Much of CommCare’s data is defined by users in the application configuration. In order to provide performant reporting and querying of user data CommCare makes use of Elasticsearch.

CommCare also serves portions of the REST API from a read-only copy of form and case data that is replicated in real time to an Elasticsearch service.

This also allows independent scaling of the transactional data services and the reporting services.

Devops Automation

Fabric / Ansible

Fabric and Ansible are deployment automation tools which support the efficient management of cloud resources for operations like deploying new code, rolling out new server hosts, or running maintenance processes like logically resharding distributed database. CommCare uses these tools as the foundation for our cloud management toolkit, which allows us to have predictable and consistent maintenance across a large datacenter.

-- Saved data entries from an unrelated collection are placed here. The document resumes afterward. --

Relaxed crystal structures

ZnGa36N36 (P3m1), no spin, relaxed in r2SCAN:
{"group": "P3m1", "cell": {"a": 9.586, "c": 10.543}, "sites": [["Zn", "1a", 0, 0, 0.6281], ["Ga", "3d", 0.1133, 0.8867, 0.0108], ["Ga", "3d", 0.4442, 0.5558, -0.0008], ["Ga", "3d", 0.7774, 0.2226, 0.0014], ["Ga", "3d", 0.1184, 0.8816, 0.4857], ["Ga", "3d", 0.4449, 0.5551, 0.5015], ["Ga", "3d", 0.7763, 0.2237, 0.4977], ["N", "3d", 0.1172, 0.8828, 0.8284], ["N", "3d", 0.4445, 0.5555, 0.812], ["N", "3d", 0.7775, 0.2225, 0.8134], ["N", "3d", 0.1128, 0.8872, 0.3039], ["N", "3d", 0.4448, 0.5552, 0.3148], ["N", "3d", 0.7764, 0.2236, 0.3106], ["Ga", "3d", 0.8907, 0.1093, 0.769], ["Ga", "3d", 0.5553, 0.4447, 0.7501], ["Ga", "3d", 0.2226, 0.7774, 0.7526], ["Ga", "3d", 0.8872, 0.1128, 0.2502], ["Ga", "3d", 0.5554, 0.4446, 0.2488], ["Ga", "3d", 0.2248, 0.7752, 0.2491], ["N", "3d", 0.8883, 0.1117, 0.5456], ["N", "3d", 0.5558, 0.4442, 0.563], ["N", "3d", 0.2231, 0.7769, 0.5638], ["N", "3d", 0.8879, 0.1121, 0.0649], ["N", "3d", 0.5551, 0.4449, 0.0619], ["N", "3d", 0.2249, 0.7751, 0.0654]]}

MgGa36N36 (P3m1), no spin, relaxed in r2SCAN:
{"group": "P3m1", "cell": {"a": 9.627, "c": 10.464}, "sites": [["Mg", "1a", 0, 0, 0.6514], ["Ga", "3d", 0.1112, 0.8888, 0.0011], ["Ga", "3d", 0.4446, 0.5554, 0.0002], ["Ga", "3d", 0.7759, 0.2241, 0.0076], ["Ga", "3d", 0.1176, 0.8824, 0.4909], ["Ga", "3d", 0.4444, 0.5556, 0.4994], ["Ga", "3d", 0.7777, 0.2223, 0.5012], ["N", "3d", 0.1088, 0.8912, 0.8091], ["N", "3d", 0.4445, 0.5555, 0.8119], ["N", "3d", 0.7715, 0.2285, 0.8194], ["N", "3d", 0.1118, 0.8882, 0.3075], ["N", "3d", 0.444, 0.556, 0.3121], ["N", "3d", 0.7783, 0.2217, 0.314], ["Ga", "3d", 0.877, 0.123, 0.7652], ["Ga", "3d", 0.5548, 0.4452, 0.7507], ["Ga", "3d", 0.2223, 0.7777, 0.7498], ["Ga", "3d", 0.8884, 0.1116, 0.2488], ["Ga", "3d", 0.5552, 0.4448, 0.2534], ["Ga", "3d", 0.2233, 0.7767, 0.2474], ["N", "3d", 0.8907, 0.1093, 0.5652], ["N", "3d", 0.5554, 0.4446, 0.5632], ["N", "3d", 0.2236, 0.7764, 0.5619], ["N", "3d", 0.8886, 0.1114, 0.0607], ["N", "3d", 0.5549, 0.4451, 0.0661], ["N", "3d", 0.2224, 0.7776, 0.06]]}
Relaxed crystal structures

Ag2HgSnTe4 (I-42m), relaxed in r2SCAN:
{"group": "I-42m", "cell": {"a": 6.475, "c": 12.975}, "sites": [["Ag", "4d", 0, 0.5, 0.25], ["Hg", "2a", 0, 0, 0], ["Sn", "2b", 0, 0, 0.5], ["Te", "8i", 0.2451, 0.2451, 0.371]]}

Dimagi’s tool suite, commcare-cloud is also available on Github

Other services

Nginx (proxy)

CommCare’s main entry point for all traffic to CommCare HQ goes through Nginx. Nginx performs the following functions:

  • SSL termination

  • Reverse proxy and load balancing

  • Request routing to CommCare and Formplayer

  • Serving static assets

  • Request caching

  • Rate limiting (optional)

Redis

Redis is an open source document store that is used for caching in CommCare HQ. Its primary use is for general caching of data that otherwise would require a query to the database to speed up the performance of the site. Redis also is used as a temporary data storage of large binary files for caching export files, image dumps, and other large downloads.

Apache Kafka

Kafka is a distributed streaming platform used for building real-time data pipelines and streaming apps. It is horizontally scalable, fault-tolerant, fast, and runs in production in thousands of companies. It is used in CommCare to create asynchronous feeds that power our change processors (pillows) as part of the reporting pipeline.

RabbitMQ

RabbitMQ is an open source Advanced Message Queuing Protocol (AMQP) compliant server. As mentioned above CommCare uses the Celery framework to execute background tasks. The Celery task queues are managed by RabbitMQ.

Gunicorn

Gunicorn is an out-of-the-box multithreaded HTTP server for Python, including good integration with Django. It allows CommCare to run a number of worker processes on each worker machine with very little additional setup. CommCare is also using a configuration option that allows each worker process to handle multiple requests at a time using the popular event-based concurrency library Gevent. On each worker machine, Gunicorn abstracts the concurrency and exposes our Django application on a single port. After deciding upon a machine through its load balancer, our proxy is then able to forward traffic to this machine’s port as if forwarding to a naive single-threaded implementation such as Django’s built-in “runserver”.